LAKE GENEVA, Wis. (WCIA) — Thousands of pension fund managers and trustees are gathering for an all-expenses paid convention at the out-of-state Grand Geneva Resort and Spa, and local taxpayers are picking up the tab.
Because there are so many local police and fire pension funds scattered across the state — 656 separate funds to be exact — the board member and trustee positions are often held by police officers and firefighters, not necessarily career investment advisers or trading experts. Since managing investment funds falls outside of their daily duties, state law requires the lay people to undergo a minimum of 16 hours of annual training.
Taxpayers reimburse the cost of the posh events, including additional travel expenses, lodging, meals, and wage compensation for missed time at work. According to an estimate from the Illinois Municipal League, the total cost to taxpayers could reach $8 million, not counting food and hotel expenses. IPPFA has not responded to requests for the specific cost of this year’s event.
The Illinois Public Pension Fund Association charges the fund managers and trustees to attend the state-mandated training courses, which are comprised of slideshow presentations and guest speakers.
Members of the group can spend up to $485 to register to attend the conference. IPPFA charges non-members up to $895 per person to attend the classes. To become certified trustees, new members must also attend 32 hours of training, which costs up to $1,700.
Under one plan in Springfield, those local pension funds — and the cost of the annual training seminars — would go away. Advocates of consolidation argue that cost savings pales in comparison to the higher investment returns the small local funds are currently leaving on the table.
Governor J.B. Pritzker’s administration has convened a pension consolidation task force to examine ways the state could combine the scattered funds into one downstate pool and reduce the cost of fees and potentially increase their combined returns.
Because so many of the local funds are funded at such low levels, and due to protections in state law that restrain the smaller funds from investing too heavily in equities, the local funds often underperform much larger statewide investment funds. For example, a study published by the Northwestern Municipal Conference, the Illinois Municipal Retirement Fund outperformed the combined police and fire pension funds by 67% over a 10-year span.
Jim McNamee, President of the IPPFA and a retired police officer from Barrington, defended the network of local pension funds as a more direct, democratic way for public servants to keep tabs on their retirement funds and disability claims.
“Right now, an officer or firefighter knows he’s going to retire, he knows who sits on his board,” McNamee told WCIA on Tuesday. “He turns in his paperwork. There is a comfort level in that.”
Supporters who back consolidation argue combining the smaller funds into one pool would cut the cost of paying investment fees to several fund managers. McNamee said eliminating the local fund managers and pension boards would harm the local economy, and downplayed the possibility for reducing cost.
“Everybody thinks that they wave a magic wand and this is going to, wow wow wow, it is going to save all of this money,” he said, and then predicted consolidation would only save “$20,000 to $25,000 per city. Oh, well that moves the needle,” he said sarcastically. “That doesn’t move the needle at all.”

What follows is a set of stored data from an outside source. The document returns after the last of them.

DFT results

When the reaction [C4H9S]* + Ta(NMe2)5 → NMe2* + [C4H9S]Ta(NMe2)4 (Ta(NMe2)5 = pentakis(dimethylamido)tantalum) at a full inhibitor layer of butanethiol (bound by BuSH → C4H9S* + ½ H2; 5.7 per nm²), less one molecule per cell, on clean ruthenium (0001) surface (1.57 nm² cell) is calculated with rev-vdW-DF2//r2SCAN+rVV10 (remark: not checked against measurements; a structure isn't fully relaxed; an inhibitor lifts off the surface, over an unknown barrier; from a constrained structure, not a true saddle), the transition-state energy (relative to the separated reactants) is 6.02 eV and the activation barrier (from the adsorbed state) is 6.63 eV.
When Al(N(CH3)2)Cl* and Cl* formation from Al(N(CH3)2)Cl2* on the NiAl(110) surface terminated by aluminum and nickel is calculated with harmonic transition-state theory on optB88-vdW//rev-vdW-DF2 (remark: the same calculation in rev-vdW-DF2 missed its lab check on barriers), the log10 of the forward rate constant in s⁻¹ (200 °C) is 8.9, the log10 of the forward rate constant in s⁻¹ (300 °C) is 9.7, the log10 of the forward rate constant in s⁻¹ (400 °C) is 10.2, the log10 of the backward rate constant in s⁻¹ (300 °C, per site at unit coverages) is 12.6 and the log10 of the reaction probability per collision from the gas (300 °C) is 0.0.
We ran LDA on r2SCAN+rVV10 geometries on an Al_Hf–V_O pair at the 180° domain wall lying in the (010) plane of the polar o-phase (Pca2₁) of Hf0.5Zr0.5O2 (with the tetragonal pattern reversed and the polar layers in register, which is locally Pbca, cations ordered in planes that alternate along c, charge +1, defect at (0, 0, 0) and (0.25, -0.25, -0.25) of the non-polar parent's cell, 3-fold O site, one defect per 53 Å² of wall) (remark: not checked against measurements; uncorrected for its images' field, which can attract the wall) and found that its binding energy to the wall (positive if they attract) is -0.005 eV and its size of its energy difference between the two domains is 0.762 eV.
We ran r2SCAN on H interstitial close to the Si(001)/Si2N2O interface (4.3 Å into the amorphous Si2N2O from interface 2, bonded to 1 N at charge +1, bonded to 2 Si at charge -1, Fermi level at the VBM of Si, against H2 molecules) (remark: one site in one model; not checked against measurements) and found that its formation energy (charge +1) is 0.02 eV.
We ran ωB97X-D3(BJ) on the reactant complex of the gas-phase ligand exchange Ti(CH3)2Cp2 + AlH3 → TiH(CH3)Cp2 + AlH2(CH3) (singlet) and found that its entropy at 298 K and 1 bar relative to the separated reactants is -133.8 J/(mol K) and its total Hirshfeld charge on the first reactant's atoms is 0.28 e.
When an S atom (bonded to 2 O) of intact adsorbed SO2 on bare (100)-oriented silicon surface with asymmetric dimers in a primitive (2×2) pattern (coverage 0.85 per nm²) is calculated with r2SCAN ΔSCF on r2SCAN+rVV10 geometries (remark: not checked against measurements), the initial-state part of the S 2p3/2 shift (relative to S bonded to 2 O in gaseous SO2) is -1.92 eV.
When an O atom (in C12H27HfO3; bonded to C and Hf; accepting an H bond from O; O-C 1.42 Å, O-Hf 2.00 Å; one of 2 alike) of the adsorbed product of the step O-H* + Hf(OtBu)4 → O-Hf(OtBu)3* + tBuOH on hydroxyl-covered (0001) face of alpha-Al2O3 bearing 15.3 bridged OH groups per square nanometre (coverage 0.73 per nm²) is calculated with HSE06 ΔSCF on r2SCAN+rVV10 geometries (remark: its lab check passed, but had no case like this; the product may have lower forms), the core-level O 1s binding energy (from the vacuum level of the adsorbate-free surface, calibrated to one measured line) is 534.72 eV and the core-level O 1s binding-energy shift (relative to the substrate's own line) is 0.57 eV.
When an ordered monolayer of the thiol C12H26S (R-SH → RS* + ½ H2, R = dodecyl) on bare Ag(111) substrate (4.63 molecules per nm², 1 per cell) is calculated with r2SCAN+rVV10 on rev-vdW-DF2 geometries (remark: not checked against measurements; without the metal adatoms that real thiolates bind), the reaction energy per molecule (from the uncoated surface and the gas, negative if favourable) is -1.80 eV.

Peoria police sergeant Shawn Curry sits on the IPPFA board. He argues the state should relax the regulations and allow the local pension funds to invest more heavily in equities.
“Instead of the state hijacking our pension dollars, give us the authority to invest the way we should, the way everybody else does,” Curry said.
“If you lift the restrictions and allow us, un-handcuff us, to make better investments,” Curry said the smaller funds could match the higher returns of funds like the IMRF.
Rob Martwick, a newly minted Senate Democrat who just recently left his seat as Chairman of the House Personnel and Pensions Committee, attended the Lake Geneva event on Thursday as a guest speaker.
Martwick characterized pension consolidation as the state gathering “nickels in the couch cushions,” and cautioned against rushing a hasty plan through the statehouse during the upcoming fall veto session next month.
“We need public hearings,” Martwick said. “I am open to anything that creates efficiencies,” he said, “but [consolidation] doesn’t offer any tools to fix the poor funding levels.”
Several cities across Illinois suffer under increasing pension debt loads after decades of shortchanging their police and fire pension funds. Now, several cities are slashing staffing levels on the active duty police force or scaling back in their fire departments to make up for the immediate budget shortfalls.
Martwick did acknowledge the wisdom in pooling together smaller funds to create larger pools of money.
“Larger funds can leverage for greater returns,” he said, adding that the most qualified, experienced fund managers often decline to work with smaller pension funds.